In Jiangsu province, teachers and students at Yangzhou University's School of Horticulture and Plant Protection are raising the insects for people to set free on Qixi.

"One of the reasons we keep the fireflies is to raise people's environmental awareness," said Zhu Shude, a professor at the school.

Like butterflies and silkworms, fireflies go through four growth stages -egg, larva, pupa and adult - Zhu said.

"Fireflies have high standards for their habitats. If you like fireflies, you should protect the environment for them."

Mao Nian, a graduate student, admitted that "raising fireflies is not easy".

"The larva will die if the temperature is too high or low. And you need an environment that retains moisture for the fireflies to survive," Mao said.

The students have established a mini ecosystem for the fireflies, which are kept in an incubator at 25 C. It contains earth, grass and lights, and maintains the correct humidity level.

"One species, aquatic fireflies, lives in clean water and another species, the terrestrial, lives on the earth where they always hide from other creatures," Mao said.

"When the larvae come out of the eggs, they feed on mollusks and earthworms. They secrete mucus to paralyze the mollusks, and then they digest their food by secreting a kind of digestive juice."
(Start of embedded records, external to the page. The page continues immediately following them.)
Calculated properties

gaseous TiH4, name: titanium tetrahydride by r2SCAN-D4//ωB97X-D3(BJ) (remark: not checked against measurements) => vertical IP 11.02 eV, adiabatic ionization energy (rearranged cation) 7.54 eV, E(neutral) − E(anion) with both at the neutral equilibrium geometry 1.17 eV, EA_adiab 1.55 eV, first VDE of the corresponding monoanion 1.69 eV
β-Si3N4, oxygen–magnesium complex (O_{N}–Mg_{Si}), charge +1, spin 1, on the N site with 3 Si at a mean 1.74 Å, about C1 symmetry, nucleus: Si with 4 N at 1.71 to 1.74 Å, 4.12 Å from the atom with the most spin by PBEsol on HSE06 geometries => local spin population from Voronoi analysis 0.001 electrons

Computed values

formula; space group; system; method; result
Ni3Cd3Se4; Pm; -; DFT-r2SCAN; density of states within about 0.2 eV of the Fermi level 0.460 states/eV per atom
Sr2Ru2N3F3; Fmm2; -; AM05; computed band gap 0.00 eV
CaCeCoO4; Aem2; -; DFT (LDA); net magnetic moment 0.00 μB/atom
Rb4PtPd; R-3m; on the lattice of K4PtPd; DFT-PBEsol; "shear modulus (Hill average) 6.25 GPa; Young's modulus (Hill average) 17.03 GPa; elastic constant C11 28.77 GPa; elastic constant C12 16.19 GPa; elastic constant C13 17.48 GPa"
Calculated properties

Li substituting for Be (Li_Be) in monoclinic Be2Si2AsP3 (space group C2, no. 5) was studied in r2SCAN with HSE06 band edges, where its (0/-) level relative to the valence band maximum equals 0.06 eV and its (0/-) level's depth below the conduction band minimum equals 1.62 eV. Interstitial Ru in rhombohedral BaTiO3 (space group R3m) was studied in r2SCAN with HSE06 band edges (remark: further charges may be stable), where its (4+/3+) level relative to the valence band maximum equals 1.39 eV, its (4+/3+) level's depth below the conduction band minimum equals 2.57 eV, its (3+/2+) level relative to the valence band maximum equals 1.91 eV, its (3+/2+) level's depth below the conduction band minimum equals 2.05 eV, its (2+/+) level relative to the valence band maximum equals 2.12 eV and its (2+/+) level's depth below the conduction band minimum equals 1.84 eV. Within PBE0, B on Si's site next to a vacancy of O in HfSiO4 (space group I41/amd) is found to have a (2+/+) level relative to the valence band maximum of 0.52 eV, a (+/0) level relative to the valence band maximum of 5.27 eV and a (0/-) level relative to the valence band maximum of 6.01 eV. Within hybrid DFT (HSE06), the La-F pair (La_Al–F_O) in corundum (Al2O3) (remark: the host may rearrange around F_O–La_Al(+3)) is found to have a (3+/2+) level relative to the valence band maximum of 0.04 eV and a (3+/2+) level's depth below the conduction band minimum of 8.07 eV. Within r2SCAN with HSE06 band edges, H at an interstitial site (H_i) in tetragonal BiAl2S4 (space group P4/nnc, no. 126) is found to have a (+/-) level relative to the valence band maximum of 2.22 eV and a (+/-) level's depth below the conduction band minimum of 1.15 eV. C on O's site next to S on O's site in monoclinic HfO2 (space group P21/c) was studied in DFT (r2SCAN) (remark: C_O–S_O(+4) may not be converged; a level of C_O–S_O may be missing), where its (4+/2+) level relative to the valence band maximum equals 1.67 eV. The Ca-Be pair (Ca_Al–Be_Al) in 2H-AlN was studied in PBE0, where its (0/-) level relative to the valence band maximum equals 1.47 eV and its (-/2-) level relative to the valence band maximum equals 2.47 eV. A Ga interstitial (Ga_i) in 3R-CuGaO2 was studied in hybrid DFT (HSE06) (remark: further charges may be stable), where its (2+/+) level relative to the valence band maximum equals 0.63 eV and its (2+/+) level's depth below the conduction band minimum equals 1.82 eV.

Crystal & Space group & System & Theory & Remark & Result \\
\hline
Ti2VTa2C5 & R-3m & biaxially strained by -1.5% in the (0001) plane & r2SCAN meta-GGA & doubtful: the k-mesh, or the interpolation on it, may be too coarse & density of states N(E) averaged over approximately E_F ± 0.2 eV 0.303 states/eV per atom \\
Pt2Mo-type MoNi2 & Immm & biaxially strained by +2% in the (001) plane & DFT (PBEsol) & - & density of states N(E) averaged over approximately E_F ± 0.2 eV 0.724 states/eV per atom; average v_F 3.920 10⁵ m/s; E(ε) − E(0) 13.38 meV atom⁻¹; average in-plane normal stress (+ tensile, − compressive) 9.026 GPa \\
Ni2In-type Mn2Sn [P63/mmc]
functional: revTPSS
remark: doubtful
average DOS within approximately ±0.2 eV of the Fermi level: 0.540 states/eV per atom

Calculated properties

* SiC3O8 (space group C2): MACE-MPA-0 (machine-learned potential) bulk modulus 79 GPa
* stannic oxide (SnO2) (space group P3121), (0001) face, 6.3 Å slab: GGA-PBE (remark: doubtful: it includes the strain energy of another functional's geometry) surface energy 1.0 J/m2
* caesium dichloroiodide (CsICl2) (space group R-3m), point defect Se_I, 1-in-8 replacement: MS2 (remark: doubtful: it includes the strain energy of another functional's geometry) substitution energy 1.5 eV
* Zn2TeSe (space group P-4m2): HSE calculated band gap 1.9 eV; vs measured: ZnSe0.5Te0.5 (alloy, F-43m): band gap 2.3 eV
* chromium cadmium mercury germanide Cr12CdHgGe2 (space group Fm-3): LAK energy of mixing from Cr6CdGe and Cr6HgGe in the Pm-3 structure -0.743 meV/atom
* wurtzite ZnSe (space group P63mc), Al substituting for Zn, 1 in 18: GGA-PBEsol lattice constant a 4.004 Å, lattice constant c 6.548 Å, mean distance from the doped site to its 4 nearest neighbours 2.434 Å, change in volume per atom 1.385 %
* hafnium titanate (HfTiO4) (space group C2), (100) face, 4.8 Å slab: GGA-PBE ionization energy 7.9 eV
* indium aluminum oxide InAlO3 (space group R3c): GGA-PBE energy of formation -2.2 eV/atom
* TaSi4C5 (space group P3m1), point defect Si_Ta^{×}, 40 atoms per supercell: GGA-PBE density of states within about 0.4 eV of the Fermi level 0.140 states/eV per atom
* CsVAs2Te7 (space group C2): GGA-PBE net moment 0.2 μB/atom
* ZrSiO (space group P4/nmm), point defect Va_Zr^{×}, 24-atom simulation cell, with respect to the elemental phases: GGA-PBE (remark: doubtful: it includes the strain energy of another functional's geometry) defect formation energy 2.7 eV
* MnSeO4 (space group Cmcm): B3LYP (remark: not the ground state) calculated widest gap near the Fermi level 2.531 eV, calculated gap between filled and empty levels 2.531 eV, largest spin moment on one atom 4.132 μB; vs measured: ordered moment 4.76 μB (α, NiSO4 type, for Mn, 5 K, neutron diffraction)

PBEsol run on Zr2MgAl [Pmmm], on the lattice of Zr2ZnAl finished: electron-phonon coupling constant λ = 0.451, electrons' mean free path at 300 K = 4.952 nm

"When they reach adulthood, they just have dew, nectar and pollen," said Mao, adding that the bugs emit a faint light at night to attract the opposite sex.

Sun Yiqing, a Yangzhou resident, said that the fireflies remind her of childhood.

"Though I'm a city girl, I always went to my aunt's house in a village during summer holidays. She helped me catch fireflies and washed some glass bottles for me to hold them."

"But I haven't seen them for years," Sun said. "They just disappeared from the village after people built cement roads. It's really thrilling to watch those little bugs fly again at night."

Visitors to Zijin Mountain, in Nanjing, Jiangsu province, can expect to see swarms of fireflies for about three weeks starting in late July. The best place to view the spectacle is near Linggu Temple on the north of the mountain.

The mountain's management bureau asks visitors to not use flashlights or photoflashes to protect the reproduction of the fireflies.

Visitors to many parks, such as Suzhou's Baixiang Bay, Wuxi's Liyuan Park, Xiamen's Firefly Park and Sichuan's Tiantai Mountain can also expect to see the spectacle of hundreds of thousands of fireflies.